• [Aim of the exercise]
Use the email about the ECN encapsulation draft to answer these short questions.
(a) Which version of Mailman does the header give?
(b) What is the full name of the group in the List-Id line?
(c) What does the writer say that the maths by both people contains?
##### Page excerpt
Content-ID: <alpine.DEB.2.21.2106221603220.4160@hp8x-60.cs.helsinki.fi>
Archived-At: <https://mailarchive.ietf.org/arch/msg/tsvwg/Sqn0g89rvTuuocv9zY7ROIYLPXs>
Subject: Re: [tsvwg] ECN encapsulation draft - proposed resolution
X-BeenThere: tsvwg@ietf.org
X-Mailman-Version: 2.1.29
Precedence: list
List-Id: Transport Area Working Group <tsvwg.ietf.org>
List-Unsubscribe: <https://www.ietf.org/mailman/options/tsvwg>, <mailto:tsvwg-request@ietf.org?subject=unsubscribe>
List-Archive: <https://mailarchive.ietf.org/arch/browse/tsvwg/>
List-Post: <mailto:tsvwg@ietf.org>
List-Help: <mailto:tsvwg-request@ietf.org?subject=help>
List-Subscribe: <https://www.ietf.org/mailman/listinfo/tsvwg>, <mailto:tsvwg-request@ietf.org?subject=subscribe>
X-List-Received-Date: Tue, 22 Jun 2021 14:02:33 -0000

Hu Bob,

I am replying separately to the messges you addressed to me. I am not 
going analyse the maths by you or Jonathen more deeply as they 
both contain errors. Just pointing out a few things below which might 
help understanding my points in my other replies which do not contain 
much math.
##########
##### Study material
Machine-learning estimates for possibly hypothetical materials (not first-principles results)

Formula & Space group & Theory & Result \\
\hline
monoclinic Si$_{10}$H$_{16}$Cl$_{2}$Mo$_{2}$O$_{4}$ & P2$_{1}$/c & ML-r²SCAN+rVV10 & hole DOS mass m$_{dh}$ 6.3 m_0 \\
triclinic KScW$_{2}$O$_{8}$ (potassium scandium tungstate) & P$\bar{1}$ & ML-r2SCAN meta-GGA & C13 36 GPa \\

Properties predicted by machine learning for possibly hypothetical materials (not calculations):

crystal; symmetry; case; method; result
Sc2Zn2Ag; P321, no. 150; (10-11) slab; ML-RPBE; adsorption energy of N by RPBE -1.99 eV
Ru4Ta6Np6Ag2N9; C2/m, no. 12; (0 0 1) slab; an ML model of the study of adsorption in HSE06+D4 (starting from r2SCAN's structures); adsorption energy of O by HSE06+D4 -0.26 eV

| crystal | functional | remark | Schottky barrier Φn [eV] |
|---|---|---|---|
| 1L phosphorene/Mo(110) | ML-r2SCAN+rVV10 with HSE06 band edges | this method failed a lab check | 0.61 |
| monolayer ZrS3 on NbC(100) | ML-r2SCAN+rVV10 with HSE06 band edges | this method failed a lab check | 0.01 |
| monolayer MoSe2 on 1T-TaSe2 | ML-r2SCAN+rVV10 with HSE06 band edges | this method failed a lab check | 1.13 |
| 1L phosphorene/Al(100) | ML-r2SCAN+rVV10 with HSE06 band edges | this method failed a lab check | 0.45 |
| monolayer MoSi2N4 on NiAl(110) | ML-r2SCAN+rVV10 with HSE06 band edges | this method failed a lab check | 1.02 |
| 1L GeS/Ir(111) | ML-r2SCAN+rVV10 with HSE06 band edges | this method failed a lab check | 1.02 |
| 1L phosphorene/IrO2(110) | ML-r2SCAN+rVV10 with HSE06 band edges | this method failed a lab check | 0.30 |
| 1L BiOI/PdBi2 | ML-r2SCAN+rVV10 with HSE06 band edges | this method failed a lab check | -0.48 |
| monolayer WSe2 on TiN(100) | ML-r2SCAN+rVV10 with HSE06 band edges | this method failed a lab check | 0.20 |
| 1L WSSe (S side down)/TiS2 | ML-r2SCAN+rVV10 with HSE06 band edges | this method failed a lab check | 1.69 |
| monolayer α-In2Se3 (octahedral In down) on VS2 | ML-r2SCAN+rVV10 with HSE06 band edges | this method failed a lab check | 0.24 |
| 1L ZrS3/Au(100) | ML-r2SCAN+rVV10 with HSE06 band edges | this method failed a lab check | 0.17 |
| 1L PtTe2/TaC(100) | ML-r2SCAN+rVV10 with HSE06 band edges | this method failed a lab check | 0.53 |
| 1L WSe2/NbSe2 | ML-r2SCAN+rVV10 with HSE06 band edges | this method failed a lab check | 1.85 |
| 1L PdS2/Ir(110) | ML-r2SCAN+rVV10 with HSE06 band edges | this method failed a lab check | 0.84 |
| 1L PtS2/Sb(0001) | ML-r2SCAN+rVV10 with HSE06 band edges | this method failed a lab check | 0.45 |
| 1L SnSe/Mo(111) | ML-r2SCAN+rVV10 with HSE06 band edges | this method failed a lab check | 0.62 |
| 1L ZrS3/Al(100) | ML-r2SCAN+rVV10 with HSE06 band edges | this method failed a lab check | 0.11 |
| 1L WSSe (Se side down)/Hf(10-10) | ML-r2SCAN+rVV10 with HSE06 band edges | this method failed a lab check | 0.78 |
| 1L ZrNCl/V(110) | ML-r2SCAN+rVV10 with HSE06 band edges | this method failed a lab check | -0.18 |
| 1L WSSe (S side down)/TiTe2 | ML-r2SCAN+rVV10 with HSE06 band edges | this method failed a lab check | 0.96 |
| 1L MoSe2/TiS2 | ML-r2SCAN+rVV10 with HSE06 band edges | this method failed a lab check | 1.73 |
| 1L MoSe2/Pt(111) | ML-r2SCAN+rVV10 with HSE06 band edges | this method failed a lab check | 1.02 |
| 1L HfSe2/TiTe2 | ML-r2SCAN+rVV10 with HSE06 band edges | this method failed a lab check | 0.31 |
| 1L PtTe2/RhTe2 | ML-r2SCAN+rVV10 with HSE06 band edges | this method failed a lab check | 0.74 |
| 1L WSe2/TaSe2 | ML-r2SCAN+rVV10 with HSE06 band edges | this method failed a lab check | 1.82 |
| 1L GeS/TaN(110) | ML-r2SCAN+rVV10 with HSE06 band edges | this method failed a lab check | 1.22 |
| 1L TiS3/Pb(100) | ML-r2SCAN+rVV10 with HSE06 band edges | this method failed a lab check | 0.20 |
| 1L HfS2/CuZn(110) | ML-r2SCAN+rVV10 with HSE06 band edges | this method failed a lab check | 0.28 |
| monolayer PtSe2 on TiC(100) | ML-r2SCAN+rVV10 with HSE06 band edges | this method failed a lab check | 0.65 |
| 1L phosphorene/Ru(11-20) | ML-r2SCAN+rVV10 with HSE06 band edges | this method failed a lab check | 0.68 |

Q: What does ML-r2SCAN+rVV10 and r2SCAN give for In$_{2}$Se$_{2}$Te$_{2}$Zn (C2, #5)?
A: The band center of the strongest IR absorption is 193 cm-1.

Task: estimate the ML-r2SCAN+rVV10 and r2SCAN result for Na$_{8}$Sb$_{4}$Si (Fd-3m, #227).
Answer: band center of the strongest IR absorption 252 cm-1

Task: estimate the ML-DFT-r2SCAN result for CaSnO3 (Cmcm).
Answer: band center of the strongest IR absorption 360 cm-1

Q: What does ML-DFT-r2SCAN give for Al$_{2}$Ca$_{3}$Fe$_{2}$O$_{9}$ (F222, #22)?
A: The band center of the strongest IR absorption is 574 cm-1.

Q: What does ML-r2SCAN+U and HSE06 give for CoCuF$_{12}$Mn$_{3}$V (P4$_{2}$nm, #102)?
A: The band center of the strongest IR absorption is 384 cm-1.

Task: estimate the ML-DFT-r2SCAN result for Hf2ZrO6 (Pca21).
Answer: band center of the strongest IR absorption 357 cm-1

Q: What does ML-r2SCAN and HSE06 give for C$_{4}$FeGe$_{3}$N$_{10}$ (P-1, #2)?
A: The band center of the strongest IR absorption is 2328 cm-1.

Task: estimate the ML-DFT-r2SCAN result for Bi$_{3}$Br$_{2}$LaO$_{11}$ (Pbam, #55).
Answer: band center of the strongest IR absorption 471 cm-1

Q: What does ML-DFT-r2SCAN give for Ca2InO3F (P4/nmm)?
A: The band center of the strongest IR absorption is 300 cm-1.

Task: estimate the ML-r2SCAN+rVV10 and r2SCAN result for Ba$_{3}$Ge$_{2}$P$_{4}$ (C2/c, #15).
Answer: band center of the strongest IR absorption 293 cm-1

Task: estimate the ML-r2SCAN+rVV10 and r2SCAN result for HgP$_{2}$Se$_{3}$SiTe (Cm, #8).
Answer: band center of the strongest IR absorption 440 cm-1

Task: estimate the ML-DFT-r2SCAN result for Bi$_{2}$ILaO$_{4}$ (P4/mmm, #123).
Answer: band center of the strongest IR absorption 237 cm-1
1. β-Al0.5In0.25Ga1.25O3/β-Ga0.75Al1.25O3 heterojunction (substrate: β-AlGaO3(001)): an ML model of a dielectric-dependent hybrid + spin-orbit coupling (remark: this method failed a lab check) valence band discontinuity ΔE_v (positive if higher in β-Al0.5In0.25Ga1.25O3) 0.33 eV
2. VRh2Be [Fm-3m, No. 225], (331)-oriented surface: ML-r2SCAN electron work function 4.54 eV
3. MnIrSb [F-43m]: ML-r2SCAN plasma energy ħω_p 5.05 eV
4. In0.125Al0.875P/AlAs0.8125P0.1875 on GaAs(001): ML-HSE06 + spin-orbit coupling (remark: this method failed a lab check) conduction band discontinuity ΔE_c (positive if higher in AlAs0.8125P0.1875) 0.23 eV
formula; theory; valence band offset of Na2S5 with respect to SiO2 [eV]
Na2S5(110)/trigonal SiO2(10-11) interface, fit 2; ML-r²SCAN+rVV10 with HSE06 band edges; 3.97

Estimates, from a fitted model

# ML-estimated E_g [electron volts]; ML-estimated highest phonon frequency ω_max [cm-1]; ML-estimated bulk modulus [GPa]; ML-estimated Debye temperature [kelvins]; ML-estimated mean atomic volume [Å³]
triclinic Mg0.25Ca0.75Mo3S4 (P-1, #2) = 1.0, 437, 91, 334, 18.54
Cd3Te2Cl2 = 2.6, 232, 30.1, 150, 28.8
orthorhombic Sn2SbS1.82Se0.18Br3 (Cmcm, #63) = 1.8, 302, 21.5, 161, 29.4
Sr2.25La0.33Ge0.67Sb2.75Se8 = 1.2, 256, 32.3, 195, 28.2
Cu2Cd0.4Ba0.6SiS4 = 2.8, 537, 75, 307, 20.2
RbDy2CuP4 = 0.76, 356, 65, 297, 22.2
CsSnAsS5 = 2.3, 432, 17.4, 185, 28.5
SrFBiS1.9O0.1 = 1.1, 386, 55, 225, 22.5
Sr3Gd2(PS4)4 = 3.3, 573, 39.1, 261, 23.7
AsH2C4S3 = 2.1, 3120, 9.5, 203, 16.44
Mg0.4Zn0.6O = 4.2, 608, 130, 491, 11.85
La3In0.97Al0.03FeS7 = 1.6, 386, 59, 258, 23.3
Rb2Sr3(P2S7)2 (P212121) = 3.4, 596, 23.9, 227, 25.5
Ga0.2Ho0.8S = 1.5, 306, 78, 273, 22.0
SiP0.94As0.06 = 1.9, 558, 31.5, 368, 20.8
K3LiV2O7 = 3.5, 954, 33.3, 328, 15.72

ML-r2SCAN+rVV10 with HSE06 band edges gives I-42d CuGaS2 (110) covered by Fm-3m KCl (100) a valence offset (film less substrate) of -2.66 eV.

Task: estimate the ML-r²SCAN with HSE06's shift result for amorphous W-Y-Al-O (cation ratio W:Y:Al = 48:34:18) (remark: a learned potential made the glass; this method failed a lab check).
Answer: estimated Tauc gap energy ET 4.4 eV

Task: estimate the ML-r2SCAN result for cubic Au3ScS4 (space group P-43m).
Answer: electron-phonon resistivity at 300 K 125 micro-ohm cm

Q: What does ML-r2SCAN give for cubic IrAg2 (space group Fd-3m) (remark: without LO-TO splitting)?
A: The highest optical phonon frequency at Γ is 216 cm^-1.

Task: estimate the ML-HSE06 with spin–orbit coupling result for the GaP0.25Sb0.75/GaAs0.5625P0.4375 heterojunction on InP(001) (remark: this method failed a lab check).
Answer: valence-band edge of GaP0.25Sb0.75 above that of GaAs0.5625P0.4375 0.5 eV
##########
##### Study material
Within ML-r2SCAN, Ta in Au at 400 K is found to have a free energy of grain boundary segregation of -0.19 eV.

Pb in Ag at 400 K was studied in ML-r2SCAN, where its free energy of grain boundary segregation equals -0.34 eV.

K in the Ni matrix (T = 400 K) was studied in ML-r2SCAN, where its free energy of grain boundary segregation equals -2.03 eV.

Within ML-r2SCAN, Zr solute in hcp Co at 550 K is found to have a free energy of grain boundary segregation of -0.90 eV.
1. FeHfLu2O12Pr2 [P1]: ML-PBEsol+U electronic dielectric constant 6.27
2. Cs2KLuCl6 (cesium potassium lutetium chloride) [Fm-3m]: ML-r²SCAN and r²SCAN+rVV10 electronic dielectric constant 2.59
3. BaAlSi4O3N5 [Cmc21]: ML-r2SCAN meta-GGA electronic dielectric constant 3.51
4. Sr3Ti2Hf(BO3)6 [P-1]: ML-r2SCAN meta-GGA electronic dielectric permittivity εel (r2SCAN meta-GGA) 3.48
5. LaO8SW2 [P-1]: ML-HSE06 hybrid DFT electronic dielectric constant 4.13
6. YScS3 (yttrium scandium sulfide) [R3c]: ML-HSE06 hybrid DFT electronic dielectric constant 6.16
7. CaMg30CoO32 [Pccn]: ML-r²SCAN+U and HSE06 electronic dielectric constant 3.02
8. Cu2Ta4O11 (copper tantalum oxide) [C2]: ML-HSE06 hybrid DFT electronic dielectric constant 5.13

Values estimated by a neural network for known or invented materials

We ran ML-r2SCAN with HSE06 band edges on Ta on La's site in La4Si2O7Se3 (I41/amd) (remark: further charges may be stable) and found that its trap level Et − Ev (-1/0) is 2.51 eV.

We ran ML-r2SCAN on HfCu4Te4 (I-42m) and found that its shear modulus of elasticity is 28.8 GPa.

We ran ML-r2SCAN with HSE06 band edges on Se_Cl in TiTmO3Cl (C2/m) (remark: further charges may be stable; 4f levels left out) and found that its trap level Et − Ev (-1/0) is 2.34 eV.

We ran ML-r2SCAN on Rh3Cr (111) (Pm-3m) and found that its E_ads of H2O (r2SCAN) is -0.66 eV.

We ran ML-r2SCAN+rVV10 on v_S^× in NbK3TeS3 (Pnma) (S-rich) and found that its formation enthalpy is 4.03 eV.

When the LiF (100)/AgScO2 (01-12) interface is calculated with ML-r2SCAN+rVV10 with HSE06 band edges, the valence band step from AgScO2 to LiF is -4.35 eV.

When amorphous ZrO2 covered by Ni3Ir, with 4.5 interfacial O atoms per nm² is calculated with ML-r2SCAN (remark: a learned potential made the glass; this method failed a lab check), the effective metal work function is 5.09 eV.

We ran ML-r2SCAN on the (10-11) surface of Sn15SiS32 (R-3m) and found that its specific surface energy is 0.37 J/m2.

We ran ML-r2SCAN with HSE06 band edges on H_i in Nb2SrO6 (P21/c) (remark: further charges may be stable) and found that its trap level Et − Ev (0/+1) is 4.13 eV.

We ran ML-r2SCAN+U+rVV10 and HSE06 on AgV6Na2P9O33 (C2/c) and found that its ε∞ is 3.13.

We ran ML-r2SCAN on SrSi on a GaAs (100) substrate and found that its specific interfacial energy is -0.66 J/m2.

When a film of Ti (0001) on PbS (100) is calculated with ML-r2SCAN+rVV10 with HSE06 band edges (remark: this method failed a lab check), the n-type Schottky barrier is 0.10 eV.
##########
• [Result of this exercise]
(a) 2.1.29
(b) Transport Area Working Group
(c) Errors